Your assignment:
Using the collection of jokes, give short answers to these:
(a) What did the new dentist call the patient back in to make?
(b) To what did the 7-Eleven change its name?
(c) Which band's music does one writer download illegally?

___ Document segment ___

How to find out if you old.
(Fall down in front of a group of people.)
If they laugh, you are young.
If they panic, you are old.
My new dentist called me back in to make another mold of my teeth. Needless to say he made a terrible 1st impression.
bad
worse
worst
worchester
I opened Match and Tinder on my Kindle Fire and it burst into old flames.
GROUND CONTROL: Oh goddamit, it looks like Major Tom is going to sing through this whole mission. Pull the circuit.
MAJOR TOM: 🎶 the circuit’s dead, there’s something wrong
Inflation has gotten so bad, the 7-Eleven changed its name to the 9-Thirteen.
i have no electricity today bc of the snowstorm so i was forced to talk to my husband and son they seem nice.
I’m terrible with names…
…just ask my daughter Barry
[first day as a police sketch artist]
Victim: Why is there a meerkat in the picture?
Me: I used to do this at the zoo
I showered today because I know I won’t want to tomorrow. I’m a planner.
It’s true. Parents that use drugs, have kids that use drugs. So, there’s an important lesson here…
Don’t have kids.
Iceland has a population smaller than Tampa yet we let them sit there at the UN all smug. Always bragging about how they have cured their society of like IBS and it turns out the one guy who had it just moved away.
Today a man told me I’m “too pretty to work so hard” so I’ve let my boss know & fingers crossed we can all get on the same page here.
When, in the future, someone says “remember when we did that thing and had the most amazing time?” and you struggle to remember what year it happened…
One thing you can be sure of is that it didn’t happen in 2020
I illegally download music, but only Metallica.
They seem to be pretty cool about it.

___ Exercise data ___

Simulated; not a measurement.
{"title": "The residual resistivity of RhSi (MnP type) with vacancies on sites of Rh, 12.0 for each 100 of all its sites, which is 24% of its Rh sites", "composition, at.%": {"Si": 56.8, "Rh": 43.2}, "the perfect crystal": "RhSi (MnP type), Pnma (62)", "series": ["The residual resistivity of RhSi (MnP type) with vacancies on sites of Rh", "The residual resistivity of RhSi (MnP type) with defects, about 12 for each 100 of all the crystal's sites", "The residual resistivity of silicides with vacancies on sites of the other element, about 12 for each 100 of all the crystal's sites"], "method": "The Kubo–Greenwood formula, summed by our own script on the levels and velocities of plane-wave PAW DFT in VASP 6.6.1, in r²SCAN, PBEsol and LDA, all on structures that PBEsol relaxed at 400 eV on 2×2×2 k-points. Each method has one self-consistent run on each cell, on 8 other inequivalent k-points, at 400 eV, with a Gaussian smearing of 0.1 eV and the PBE PAW datasets Si and Rh. The runs have no spin, and no moments were tried. A periodic cell conducts perfectly by itself, so each one's conductivity, as a mean over directions, was summed with an added scattering rate η of 0.1 to 0.5 eV (a Lorentzian's half width), and fitted to 1/(ρ + aη) + cη. The result is the cells' mean ρ, and the extrapolation is our own. The atoms are at rest, so it leaves out phonons, as well as grain boundaries, surfaces, spin–orbit coupling and localisation beyond the cell.", "structures found by": "Three supercells of different shapes each had 100 Si and 100 Rh sites. In each, 24 random Rh atoms were taken out. Each cell was shaken and relaxed on the learned potential PET-MAD, and PBEsol then relaxed its atoms and its cell. The disorder is frozen in, and wasn't annealed. We didn't calculate whether the crystal would hold so much, or would hold it in this form, so a real film may instead have other defects, clusters or a second phase.", "our tests": "We compared about 250 of our results with about 3 defects for each 100 sites, in PBEsol, with the dilute limit by another method and program, which they needn't match exactly. In hosts with ample carriers, 186 defects with no spin gave a median of 0.97 times that limit, with four fifths between 0.67 and 1.26 times, and all between 0.3 and 2.5. Another 26 weak scatterers, whose limit is under 5 µΩ·cm, gave 0.8 to 2.3 times, and seven with moments 0.9 to 1.5. In semimetals and other hosts with few carriers, 30 gave 0.2 to 3.4 times. That leaves out the cases that we call unresolved, and no larger amount was compared. The functionals share these errors, so their spread is no bound on them.", "lab check": "Its check against measurements still lacks three alloys of nickel. On the other 18 crystals, with 2 to 26% of vacancies or solutes, r²SCAN was off by a factor of 1.33 on average, where our limit for passing is 1.35. It gave 0.6 to 1.3 times the measured value, but 3.5 times for one nitride whose perfect crystal is unstable. It put in the right order all nine pairs that differ only in amount, and whose measured values differ by over 20%. None had interstitials or exchanged atoms, and none was of NiAl, TiN, Ru, Mo, Rh or Ir.", "doubts": ["Some of these results are doubtful; see the notes after them."], "results": {"r²SCAN": {"the residual resistivity, in µΩ·cm": 357, "the same from each cell alone, µΩ·cm": [300, 385, 387], "the same from η of 0.2 to 0.6 eV, µΩ·cm": 353, "the same for the perfect crystal, which should give zero, µΩ·cm": 26.9, "states at the Fermi level, per eV and atom": 0.3, "the perfect crystal's states there": 0.26}, "PBEsol": {"the residual resistivity, in µΩ·cm": 320, "the same from each cell alone, µΩ·cm": [277, 337, 347], "the same from η of 0.2 to 0.6 eV, µΩ·cm": 318, "the same for the perfect crystal, which should give zero, µΩ·cm": 31.8, "states at the Fermi level, per eV and atom": 0.33, "the perfect crystal's states there": 0.28}, "LDA": {"the residual resistivity, in µΩ·cm": 316, "the same from each cell alone, µΩ·cm": [274, 331, 341], "the same from η of 0.2 to 0.6 eV, µΩ·cm": 313, "the same for the perfect crystal, which should give zero, µΩ·cm": 31.9, "states at the Fermi level, per eV and atom": 0.34, "the perfect crystal's states there": 0.29}}, "the methods' range, as % of their mean": 12, "the resistivity over the number of defects for each 100 of all the sites, µΩ·cm": {"r²SCAN": 30, "PBEsol": 27, "LDA": 26}, "each element's rough share of the states at the Fermi level within the atoms' spheres, in r²SCAN, %": {"Si": 18, "Rh": 82}, "the relaxed cells, in PBEsol": {"density, g/cm³": 6.89, "the perfect crystal's density, g/cm³": 8.05, "swelling over the perfect crystal with as many sites, % by volume (unsure by 0.5 points or more)": -5.2, "the largest principal strain of any cell against the perfect crystal, at equal volumes, % (unsure by up to 2 points)": 2.6, "rms move of the atoms from their sites, Å": 0.21, "shortest and typical distance from an atom of the first element to the nearest of the second, Å": {"Rh–Rh": [2.77, 2.84], "Rh–Si": [2.28, 2.37], "Si–Si": [2.38, 2.62]}}, "the first cell": {"vectors, Å": [[-5.515, 11.858, 0.058], [-11.049, -5.968, -6.256], [-5.581, -2.934, 12.56]], "atoms, Å": [["Si", -7.23, -2.04, -0.51], ["Si", -14.86, -3.7, 6.67], ["Si", -9.98, -2.22, -2.76], ["Si", -10.83, -3.0, 9.91], ["Si", -6.92, 0.46, -0.86], ["Si", -14.82, -0.88, 6.79], ["Si", -9.92, 0.67, -2.76], ["Si", -12.05, -0.65, 9.02], ["Si", -12.79, 0.7, 6.11], ["Si", -14.85, 2.21, 0.37], ["Si", -15.61, 0.7, 3.56], ["Si", -12.07, 2.23, 2.82], ["Si", -7.23, 3.57, -0.3], ["Si", -14.89, 2.24, 6.7], ["Si", -10.06, 3.62, -2.73], ["Si", -12.09, 2.15, 9.13], ["Si", -12.73, 3.73, 5.96], ["Si", -14.82, 5.17, 0.4], ["Si", -15.64, 3.74, 3.66], ["Si", -12.02, 5.0, 2.76], ["Si", -7.34, 6.64, -0.18], ["Si", -14.91, 5.23, 6.62], ["Si", -10.06, 6.67, -2.64], ["Si", -12.09, 5.21, 9.15], ["Si", -12.72, 6.62, 5.97], ["Si", -9.29, -3.7, 0.34], ["Si", -10.04, -5.11, 3.56], ["Si", -12.03, 8.12, 2.83], ["Si", -7.31, 9.68, -0.26], ["Si", -9.31, -3.67, 6.51], ["Si", -10.11, -5.33, 9.75], ["Si", -12.07, 8.27, 8.98], ["Si", -6.87, -1.77, 5.07], ["Si", -9.26, -0.74, 0.32], ["Si", -10.01, -2.27, 3.67], ["Si", -6.64, -0.76, 2.86], ["Si", -1.78, 0.73, -0.3], ["Si", -9.61, -0.34, 6.81], ["Si", -8.63, -2.18, 8.64], ["Si", -6.77, -0.39, 8.77], ["Si", -7.29, 0.29, 6.2], ["Si", -9.31, 2.1, 0.39], ["Si", -10.02, 0.64, 3.6], ["Si", -6.55, 2.12, 3.0], ["Si", -7.34, 0.7, 12.26], ["Si", -9.4, 2.08, 6.83], ["Si", -10.3, 0.44, 10.3], ["Si", -6.65, 2.13, 9.05], ["Si", -7.26, 3.63, 6.0], ["Si", -9.37, 5.12, 0.56], ["Si", -10.09, 3.77, 3.66], ["Si", -6.73, 5.17, 2.7], ["Si", -18.47, -2.15, 5.88], ["Si", -9.39, 5.14, 6.64], ["Si", -9.98, 3.77, 9.89], ["Si", -17.82, -0.69, 2.88], ["Si", -7.07, 6.58, 5.8], ["Si", -9.37, 8.15, 0.42], ["Si", -9.97, 6.6, 3.5], ["Si", -6.66, 8.14, 2.85], ["Si", -18.45, 0.64, 5.88], ["Si", -9.46, 8.26, 6.81], ["Si", -9.93, 6.68, 9.78], ["Si", -17.79, 2.2, 2.82], ["Si", -18.41, 3.71, -0.19], ["Si", -3.87, -0.63, 0.32], ["Si", -4.59, -2.1, 3.55], ["Si", -17.66, 5.21, -3.43], ["Si", -18.27, 3.78, 5.99], ["Si", -4.06, -0.62, 6.56], ["Si", -4.76, -2.1, 9.58], ["Si", -17.63, 5.26, 2.95], ["Si", -12.86, -5.2, -0.28], ["Si", -3.84, 2.07, 0.35], ["Si", -4.24, 0.76, 3.14], ["Si", -12.13, -3.75, -3.47], ["Si", -12.69, -5.1, 5.97], ["Si", -15.1, -3.7, 0.32], ["Si", -15.69, -5.19, 3.47], ["Si", -12.1, -3.75, 2.94], ["Si", -12.85, -2.26, -0.26], ["Si", -3.82, 5.16, 0.4], ["Si", -4.6, 3.65, 3.56], ["Si", -12.12, -0.76, -3.4], ["Si", -12.73, -2.34, 6.11], ["Si", -15.0, -0.76, 0.31], ["Si", -15.67, -2.23, 3.53], ["Si", -12.14, -0.8, 2.89], ["Si", -12.91, 0.81, -0.35], ["Si", -14.83, 2.18, -5.92], ["Si", -15.52, 0.78, -2.6], ["Si", -12.14, 2.15, -3.35], ["Si", -12.81, 3.55, -0.31], ["Si", -20.42, 2.23, 6.65], ["Si", -15.52, 3.67, -2.71], ["Si", -12.06, 5.14, -3.41], ["Si", -12.69, 6.71, -0.34], ["Si", -14.82, -6.53, 6.71], ["Si", -10.04, -5.19, -2.79], ["Si", -6.77, -3.48, -3.64], ["Rh", -10.99, -2.21, -4.97], ["Rh", -8.26, 2.17, -1.89], ["Rh", -16.58, -2.27, 7.59], ["Rh", -13.86, 0.68, 1.96], ["Rh", -13.88, 2.18, 4.49], ["Rh", -16.65, 0.76, 1.32], ["Rh", -11.09, 2.12, 5.14], ["Rh", -13.82, 0.76, 8.25], ["Rh", -8.32, 5.14, -1.77], ["Rh", -16.61, 0.67, 7.6], ["Rh", -5.58, 5.26, -1.16], ["Rh", -13.81, 3.68, 1.98], ["Rh", -13.88, 5.18, 4.46], ["Rh", -16.61, 3.75, 1.39], ["Rh", -13.83, 3.73, 8.24], ["Rh", -8.37, 8.15, -1.8], ["Rh", -16.59, 3.82, 7.64], ["Rh", -11.13, 5.28, 11.35], ["Rh", -13.77, 6.65, 1.95], ["Rh", -8.28, -3.68, 4.42], ["Rh", -11.06, -5.2, 1.26], ["Rh", -11.06, 8.13, 5.08], ["Rh", -13.78, 6.71, 8.21], ["Rh", -8.51, -3.65, 10.61], ["Rh", -10.97, -5.1, 7.52], ["Rh", -11.18, 8.2, 11.34], ["Rh", -8.29, -2.25, 1.95], ["Rh", -11.06, -2.3, 1.35], ["Rh", -8.36, -0.78, 10.61], ["Rh", -10.86, -2.21, 7.62], ["Rh", -16.62, -6.69, 5.07], ["Rh", -8.34, 0.65, 2.04], ["Rh", -8.26, 2.09, 4.6], ["Rh", -11.09, 0.64, 1.31], ["Rh", -8.43, 2.13, 10.71], ["Rh", -16.71, -3.72, 5.1], ["Rh", -8.34, 3.53, 2.01], ["Rh", -8.3, 5.16, 4.45], ["Rh", -8.31, 3.67, 8.26], ["Rh", -11.05, 3.7, 7.6], ["Rh", -16.69, -0.78, 5.1], ["Rh", -8.36, 8.15, 4.49], ["Rh", -10.99, 6.69, 1.28], ["Rh", -16.62, 2.31, -1.16], ["Rh", -19.48, 2.34, 4.42], ["Rh", -10.97, 6.63, 7.56], ["Rh", -16.68, 2.17, 5.12], ["Rh", -8.32, 9.7, 1.96], ["Rh", -2.87, -0.69, 4.36], ["Rh", -5.55, -2.17, 1.17], ["Rh", -16.63, 5.19, -1.18], ["Rh", -19.46, 3.86, 1.98], ["Rh", -13.83, -6.57, 4.47], ["Rh", -13.93, -3.77, -1.88], ["Rh", -5.63, 0.71, 1.2], ["Rh", -11.11, -3.71, -1.21], ["Rh", -13.94, -5.13, 1.9], ["Rh", -13.88, -3.7, 4.42], ["Rh", -2.79, 3.69, 1.93], ["Rh", -13.98, -0.84, -1.83], ["Rh", -5.54, 3.58, 1.27], ["Rh", -11.09, -0.77, -1.21], ["Rh", -13.87, -2.25, 1.92], ["Rh", -13.89, -0.83, 4.51], ["Rh", -16.63, -2.18, 1.28], ["Rh", -11.15, -0.78, 5.12], ["Rh", -13.84, 0.72, -4.27], ["Rh", -5.58, 6.67, 1.37], ["Rh", -11.09, 2.11, -1.15], ["Rh", -13.8, 3.64, -4.3], ["Rh", -13.84, 5.18, -1.8], ["Rh", -5.53, 9.65, 1.31], ["Rh", -11.08, 5.07, -1.13], ["Rh", -13.77, 6.62, -4.34], ["Rh", -8.31, -3.68, -1.91], ["Rh", -11.04, -5.19, -4.99]]}, "notes_on_the_results": {"doubts": ["Above about 300 µΩ·cm, localisation and the functionals' too small gaps matter, so the true value may be far higher.", "The perfect crystal has few or slow carriers, which so few k-points sample poorly, so with few or weak defects the value may be off severalfold."]}, "run_times": ["relaxations with the learned potential PET-MAD, and not DFT, 4 runs (176 to 200 atoms): 22 to 38 s each on 4 vCPUs (Intel Xeon).", "PBEsol relaxation, in VASP, 6 runs (176 to 200 atoms): 1,017 to 3,138 s each on 32 vCPUs (AMD EPYC, Intel Xeon).", "r²SCAN single point with optical matrix elements, in VASP, 6 runs (176 to 200 atoms): 975 to 2,735 s each on 32 vCPUs (AMD EPYC, Intel Xeon).", "PBEsol single point with optical matrix elements, in VASP, 6 runs (176 to 200 atoms): 627 to 1,913 s each on 32 vCPUs (AMD EPYC, Intel Xeon).", "LDA single point with optical matrix elements, in VASP, 6 runs (176 to 200 atoms): 847 to 1,695 s each on 32 vCPUs (AMD EPYC, Intel Xeon)."]}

___

Problem solution:
(a) Another mold of the patient's teeth
(b) The 9-Thirteen
(c) Metallica